Some spouses might have the training necessary to take a well-paying position, even though they claim otherwise. If you ask for an evaluation of your spouse’s employability, it could prove that he or she can start working right away. Alternatively, it may shorten the amount of time you need to pay alimony.

After a detailed review of their job history, education, and training, a judge might rule that your spouse needs significantly less schooling than he or she claims in order to find a new job. Based on his or her current skills, your spouse might even be able to work at a position that pays considerably more than he or she is currently making.

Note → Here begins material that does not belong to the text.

Calculated properties

At the DD-r²SCANH level, Sc<sub>2</sub>S<sub>3</sub> in Fddd (external pressure of 1 GPa) shows a calculated smallest direct gap of 2.213 eV. As measured, Sc2S3 (Fddd) at ambient pressure has a band gap of 2.8 eV.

3. Prove that your spouse does not need the money.

If your spouse does not truly need the money, you might be able to convince a judge not to order alimony. Therefore, demonstrate that your spouse has enough assets to cover his or her cost of living without your temporary alimony payments. He or she might have a trust fund, a large investment account, or considerable individual assets that he or she could sell after the divorce.

4. Pay property taxes.

If your divorce settlement has you acquiring property that you are liable for the taxes on, then it may help you with how much you owe in spousal support. It thus makes sense to take any property your spouse is willing to give up, if it means you can pay less in taxes than you would in alimony.

5. End your marriage sooner.

As you have already seen, Texas alimony payments last longer if the marriage lasted longer. Therefore, if you end a marriage that you have been miserable in for years, it could shorten your alimony payments.

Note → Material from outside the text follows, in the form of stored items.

Calculated properties

B3-type Al₀.₆₇Sc₀.₃₃N with In at 8.33% cation-site occupancy (stress-free, one quasi-random Al28Sc16In4N48 cell) was studied in r2SCAN+rVV10, where its average Bader charge of Al equals 2.48 e, its average Bader charge of Sc equals 1.87 e, its average Bader charge of In equals 1.48 e and its average Bader charge of N equals -2.19 e.

Within r2SCAN+rVV10, wurtzite AlN doped with 33.3% Sc on the cation sites ((0001) film at +1% biaxial strain, one quasi-random Al32Sc16N48 cell) is found to have an average Bader charge of Al of 2.49 e, an average Bader charge of Sc of 1.89 e and an average Bader charge of N of -2.29 e.

cubic rocksalt (B1) Al₀.₆₇Sc₀.₃₃N doped with silicon on 6.25% of the cation sites, charge-balanced by vacancies on 2.08% of the cation sites (stress-free, one quasi-random Al28Sc16Si3N48 cell) was studied in r2SCAN+rVV10, where its average Bader charge of Al equals 2.52 e, its average Bader charge of Sc equals 1.89 e, its average Bader charge of Si equals 3.09 e and its average Bader charge of N equals -2.30 e.

antipolar orthorhombic (Pbca) ZrO₂ doped with 6.25 cat.% Al, charge-compensated by oxygen vacancies on 1.56% of the O sites (clamped to the polar phase's (111) plane at +1% biaxial strain, in its own lowest orientation, one quasi-random Zr30Al2O63 cell) was studied in r2SCAN+rVV10, where its average Bader charge of Al equals 2.59 e, its average Bader charge of Zr equals 2.69 e and its average Bader charge of O equals -1.36 e.

wurtzite AlN doped with 25% Sc on the cation sites ((0001) film at -3% biaxial strain, one quasi-random Al36Sc12N48 cell) was studied in r2SCAN+rVV10, where its average Bader charge of Al equals 2.50 e, its average Bader charge of Sc equals 1.87 e and its average Bader charge of N equals -2.34 e.

Within r2SCAN+rVV10, wurtzite-type AlN substituted with zinc on 12.5% of the cation sites and compensating nitrogen vacancies on 4.17% of the nitrogen sites (stress-free, one quasi-random Al42Zn6N46 cell) is found to have an average Bader charge of Al of 2.50 e, an average Bader charge of Zn of 1.01 e and an average Bader charge of N of -2.41 e.

B3-type Al₀.₈₃Sc₀.₁₇N with Gd at 8.33% cation-site occupancy (stress-free, one quasi-random Al36Sc8Gd4N48 cell) was studied in r2SCAN+rVV10, where its average Bader charge of Al equals 2.48 e, its average Bader charge of Sc equals 1.86 e, its average Bader charge of Gd equals 1.84 e and its average Bader charge of N equals -2.33 e.

halite-type AlN with boron replacing 2.08% of the host cations (stress-free, one quasi-random Al47BN48 cell) was studied in r2SCAN+rVV10, where its average Bader charge of Al equals 2.54 e, its average Bader charge of B equals 2.25 e and its average Bader charge of N equals -2.54 e.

Calculations on Sr-substituted Pbca Hf0.5Zr0.5O2 (antipolar orthorhombic), Sr/(all cations) = 3.12%, compensating O vacancy site fraction = 1.56% (stress-free, one quasi-random Zr16Hf15SrO63 cell) with HSE06 on r2SCAN+rVV10 geometries (remark: not checked against measurements) yield a relative energy (polar Pca2_1 phase = 0) of -10.9 meV per formula unit.

With DFT (PBEsol), we obtain for (Sc,Nb)-codoped Hf0.5Zr0.5O2 in the non-polar Pbcn phase, with Sc on 12.5% and Nb on 12.5% of cation sites (stress-free, one quasi-random Hf12Zr12Sc4Nb4O64 cell) (remark: not checked against measurements) a relative energy (polar Pca2_1 phase = 0) of 56.2 meV per formula unit.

If it is still a relatively new relationship, keep in mind that judges rarely consider ordering alimony payments for marriages that did not last at least ten years. This tendency might be all the incentive you need to call it quits now, instead of continuing to drag your feet in an unhappy union.

Understanding the Issues

In order to successfully petition a judge for alimony payments, each spouse should be well-versed in the knowledge surrounding the state requirements and limitations. Some spouses will qualify to receive this type of financial support, but even then, it will only be on a temporary basis. Without adding a disability into the equation, alimony only gives a short window of breathing room for you to foster your own sense of financial independence.

Consider your own unique situation and your relationship status. Then, you can figure out if you would have a reasonable chance to qualify for alimony payments in Texas. The decision will ultimately be left up to you and your spouse during mediation, or a judge will decide. Therefore, it is helpful to enter the case prepared and knowledgeable about your rights.